Mikhailov was not formally trained as a photographer; rather, he became an artist by chance after he was fired from his engineering job when the KGB found nude photos he had taken of his wife. Thus began Mikhailov’s often transgressive career, whereby he would frequently subvert Soviet rules about photography—the ban on nudity being one of them. One of his earliest series, Red (1968-1975), includes photographs of Soviet parades and propaganda, which would seem in keeping with the mandate that photographs not bring into disrepute the Soviet government or way of life. Yet, on closer inspection, Mikhailov’s images subtly expose a failing ideology as they reveal the heavily symbolic function of the color red. As a consequence, Mikhailov’s photographs were rarely exhibited in public before the early 1990s, although friends, family, and fellow artists saw them in private exhibitions in his or friends’ apartments.

Mikhailov has lived almost his whole life in Kharkov, Ukraine, and the city has served as a constant inspiration for his work. By the Ground (1991) is a series of sepia-toned, panoramic photographs that he shot from waist level of street scenes in Kharkov and Moscow. One of Mikhailov’s most controversial series, Case History (1997-1998), consists of approximately 500 photographs of the large homeless community in Kharkov, which has appeared since the dismantling of Communism. These graphic, difficult images depict the ailing bodies of the so-called bomzhes, who Mikhailov would often pay to pose for him. While Mikhailov acknowledges the complicated ethical questions this series raises, his work reveals a world that most do not see or would rather ignore. As Mikhailov has stated, because of the restrictions on photography during the Soviet era, many of the most horrific moments in their history have no photographic record—leaving history essentially “dusted.”

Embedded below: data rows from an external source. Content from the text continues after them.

Relaxed crystal structures

Li2MoCl6 (R-3), relaxed in r2SCAN+U+rVV10:
{"group": "R-3", "cell": {"a": 6.225, "c": 17.214}, "sites": [["Li", "6c", 0, 0, 0.3326], ["Mo", "3a", 0, 0, 0], ["Cl", "18f", -0.002, 0.3162, 0.9206]]}

MoTcCl7 (C2/m), relaxed in r2SCAN+U+rVV10:
{"group": "C2/m", "cell": {"a": 6.15, "b": 24.789, "c": 6.126, "beta": 109.2}, "sites": [["Mo", "4g", 0, 0.0717, 0], ["Tc", "4g", 0.5, 0.1492, 0], ["Cl", "4i", 0.2333, 0, 0.2488], ["Cl", "8j", 0.2561, 0.1426, 0.234], ["Cl", "8j", 0.742, 0.076, 0.2338], ["Cl", "8j", 0.7237, 0.2105, 0.2414]]}

NbMoCl6 (C2), relaxed in r2SCAN+U+rVV10:
{"group": "C2", "cell": {"a": 6.084, "b": 10.638, "c": 6.291, "beta": 108.87}, "sites": [["Mo", "2a", 0, 0.1783, 0], ["Nb", "2a", 0, 0.8318, 0], ["Cl", "4c", 0.2361, 0.0064, 0.2325], ["Cl", "4c", 0.2472, 0.3362, 0.2474], ["Cl", "4c", 0.2521, 0.676, 0.2464]]}

MoCl3 (C2/m), relaxed in HSE06+D3:
{"group": "C2/m", "cell": {"a": 6.157, "b": 10.201, "c": 6.188, "beta": 109.35}, "sites": [["Mo", "4g", 0, 0.1561, 0], ["Cl", "4i", 0.2453, 0, 0.2609], ["Cl", "8j", 0.2481, 0.3288, 0.2309]]}

WMoCl6 (P2/c), relaxed in r2SCAN+U+rVV10:
{"group": "P2/c", "cell": {"a": 6.209, "b": 10.687, "c": 6.175, "beta": 108.98}, "sites": [["Mo", "2e", 0, 0.0843, 0.25], ["W", "2e", 0, 0.4171, 0.25], ["Cl", "4g", 0.2422, 0.2509, 0.4852], ["Cl", "4g", 0.2401, 0.0782, -0.0002], ["Cl", "4g", 0.24, 0.421, -0.0002]]}

NbMoCl7 (C2/m), relaxed in r2SCAN+U+rVV10:
{"group": "C2/m", "cell": {"a": 6.231, "b": 24.778, "c": 6.26, "beta": 110.1}, "sites": [["Nb", "4g", 0, 0.1521, 0], ["Mo", "4g", 0, 0.4286, 0], ["Cl", "4i", 0.2672, 0, 0.7512], ["Cl", "8j", 0.2403, 0.2093, 0.2581], ["Cl", "8j", 0.2426, 0.0741, 0.2244], ["Cl", "8j", 0.2495, 0.3565, 0.2333]]}

MoCl4 (C2/m), relaxed in r2SCAN+U+rVV10:
{"group": "C2/m", "cell": {"a": 10.942, "b": 8.123, "c": 7.222, "beta": 129.73}, "sites": [["Mo", "4i", 0.0004, 0, 0.2478], ["Cl", "4i", 0.1963, 0, 0.6939], ["Cl", "4i", 0.2008, 0, 0.1984], ["Cl", "8j", 0.0001, 0.2841, 0.752]]}

Cs3Mo2Cl9 (P-3m1), relaxed in r2SCAN+rVV10:
{"group": "P-3m1", "cell": {"a": 7.17, "c": 8.882}, "sites": [["Cs", "1a", 0, 0, 0], ["Cs", "2d", "1/3", "2/3", 0.6525], ["Mo", "2d", "1/3", "2/3", 0.1674], ["Cl", "3e", 0.5, 0, 0], ["Cl", "6i", 0.1743, 0.8257, 0.3174]]}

Some of Mikhailov’s work during the early 2000s has grown out of experiences he has had since his move to Berlin in the late 1990s. One of the first series he completed after his move to the west was TV-Mania, (2000-2002), a group of photographs he took of his television of programs from America, Europe, and Russia. For Mikhailov, as for many people acclimating to a new country, the television provided a way to understand and become comfortable with his new surroundings. As is characteristic of Mikhailov’s work, the photographs in TV-Mania highlight a range of human emotion, from the humorous to the disturbing, from the mundane to the absurd.

Mikhailov’s work has been awarded numerous prizes, including the prestigious Hasselblad Foundation Award (2000). Boris Mikhailov: A Retrospective was organized by the Fotomuseum Winterthur, Switzerland. The exhibition was hailed in Artforum magazine as among the best exhibitions at the time, proclaiming Mikhailov “one of the world’s greatest living photographers.”